The Sandoval Signpost (Web edition) is pleased
as punch (diet punch that is) to bring you the humor
and insightful human observations of Daniel Will Harris,
author of My
Wife and Times. —Ed].
By Daniel Will Harris
Lately I've been having some really odd dreams. I enjoy them for the most part, even if I do sometimes wake up feeling like I've been up all night at Mardis Gras.
I won't go into the dream about the five foot tall denim-colored rabbit, or the one where a child swallowed Julia Child (creepy, I know, and if you're a psychiatrist and afraid for my sanity, feel free to write me).
I'll just tell you about the dream I had two days ago because I think you might find it useful. (I'll skip the beginning, where I'm looking around Martha Stewart's bathroom, amazed that her shower is as big as a locker room and doubles as a bumper car rink, complete with white and gold gilt bumper cars in styles ranging from rococo to Jetsons.)
Here's the useful part: I'm in the wings of a theater (the wings are the area to the left and right of the stage, areas the audience can't see). I'm watching the performance on stage—Don Johnson (who is a musician in real life) is rehearsing a kind of dance/mime play. People are in a long line, with big pieces of cardboard on their sides, and it's clear they're supposed to be driving on the freeway, stuck in a traffic jam.
They get out of their cardboard cars in unison, pull out cardboard musical instruments, and start to play. The group has created a "happening" where musicians are invited to drive onto on crowded freeways and when the traffic stops, they get on top of their vans and jam.
They are jamming traffic to promote awareness of conservation—showing that traffic jams are a big waste of time and energy. They want to encourage people to telecommute, which efficient and easy.
They get lots of press coverage. Trafficopters flying overhead get the perfect view of the group's name, painted on top of their vans, and transmit it to the evening news. Soon the group starts making and selling CDs they sell on freeway onramps, donating the proceeds to the non-profit group, "Traffic Jamming."
Genius marketing—it's entertaining so people like it, it costs nothing, gets a lot of attention, and is memorable later on, every time someone's stuck in traffic.
I'm watching all this from backstage, drinking ginger/bacon tea (it's a dream, I can't explain these things) and thinking, "That's a brilliant idea, I wish I'd thought of that."
Then I woke up and realized I *did* think of that. And I wrote it down on the pad next to my bed, so that I could tell you about it—because it has two important lessons.
The first is about marketing—about how marketing needs to be entertaining, and about how there are many ways to get free publicity.
The second, and more important, is that you have to listen to your own ideas—no matter how stupid they may sound at the time.
The thing is—everybody has ideas, but *most* people don't listen to themselves.

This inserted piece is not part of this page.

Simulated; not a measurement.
{"material": "F-43m AlP(110) on Pbca HfO₂(010)", "family": "junctions of semiconductors and insulators", "design": {"substrate": "HfO2 Pbca", "film": "AlP", "fit": 1}, "method": "One abrupt interface between two stoichiometric slabs in vacuum, at 0 K, with the film strained to the substrate. Indices are on the axes of each space group's standard setting. Each crystal was relaxed beforehand in r²SCAN+rVV10 in VASP. The learned potential PET-MAD ranked its faces and endings, and with D3 chose the arrangement, and but for magnetic metals and some other magnets set the film's thinning and inner displacements and each slab's far face, which DFT holds as they are. r²SCAN+rVV10 in our DFT code (PAW, 480 eV, dipole correction) relaxed up to 6 Å on each side of the interface, and the same atoms of each slab alone, for up to three pairs of endings. The values are those of the pair with the highest work of separation less the cost of its two cuts, which is the potential's less what the bare slabs gain in DFT. Band edges are those of the unstrained bulk crystals in HSE06, plus any spin–orbit shift from r²SCAN in VASP, lined up by the atoms' potentials in each slab's middle, and followed to the interface along any field there.", "check_against_measurements": {"summary": "The valence offsets were compared with published measurements on 103 pairs, whatever face was measured, and the conduction offsets on 40, many of them derived from measured gaps. They were 0.91 and 0.93 eV off (root mean square). Half of the valence offsets were within 0.38 eV, but 19 missed by over 1 eV, and the worst by 3.9 eV. Sorted afterwards, those with a face that is said to be made neutral by a partly filled plane, or with a warning of a field, did no better than predicting no change, and those with a gap of over 6 eV were about 1.2 eV off. The work and the dipole are unchecked. About a fifth of the library was added after this comparison: most of its magnets, ordered alloys and semimetals, every crystal of over 24 atoms, and those with Pr, Nd or a noble gas.", "properties": {"valence offset": {"bar": "missed, with a mean error in a change of 0.92 eV, against a bar of 0.35 and 1.76 for predicting no change", "least_change_taken_as_resolved": "0.95 eV"}, "conduction offset": {"bar": "missed, with a mean error in a change of 0.70 eV, against a bar of 0.35 and 1.42 for predicting no change", "least_change_taken_as_resolved": "0.95 eV"}}}, "known_limit": "Our DFT code often warns that a k-mesh, which is shifted off Γ, lacks the crystal's symmetry. For 107 bulk crystals with that warning, the HSE06 gaps were within 0.1 eV of VASP's. Its effect on the slabs is untested.", "warnings": ["Nothing tests how far the two crystals would react in time, or whether this interface could be grown. Other faces, endings or oxygen contents can give very different values."], "substrate": {"formula": "HfO2", "space_group": "Pbca", "lattice_lengths_A": [5.037, 9.968, 5.214], "face":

We all spend years listening to other people tell us our ideas are no good, and sometimes we start to think other people are right. Well, what do *they* know? There's no harm in *having* the idea. Write it down. Maybe you'll use it, maybe you won't. Maybe it will lead to another idea you *will* use.
Let the idea age (like fine wine or cheese, but a lot faster) and see which ones still sound good in a day or a week. Then tell other people about it. Don't be upset if people try to tell you all the reasons why your idea is impractical, if not impossible, or just plain stupid. They may be right, but it's *just as likely* that they're wrong.
Most of the inventions we use every day wouldn't be here if the inventor had listened to the people who told them all the reasons why things wouldn't work. It works both ways—next time someone tells you their idea, first try to think of how it *could* work, instead of the other way around.
So excuse me—I've got to go put my guitar in my van. OK, so it might help for me to buy a van and learn how to play the guitar—but at least I know the first steps. That's how it starts. Watch for me playing in traffic. Film at 11.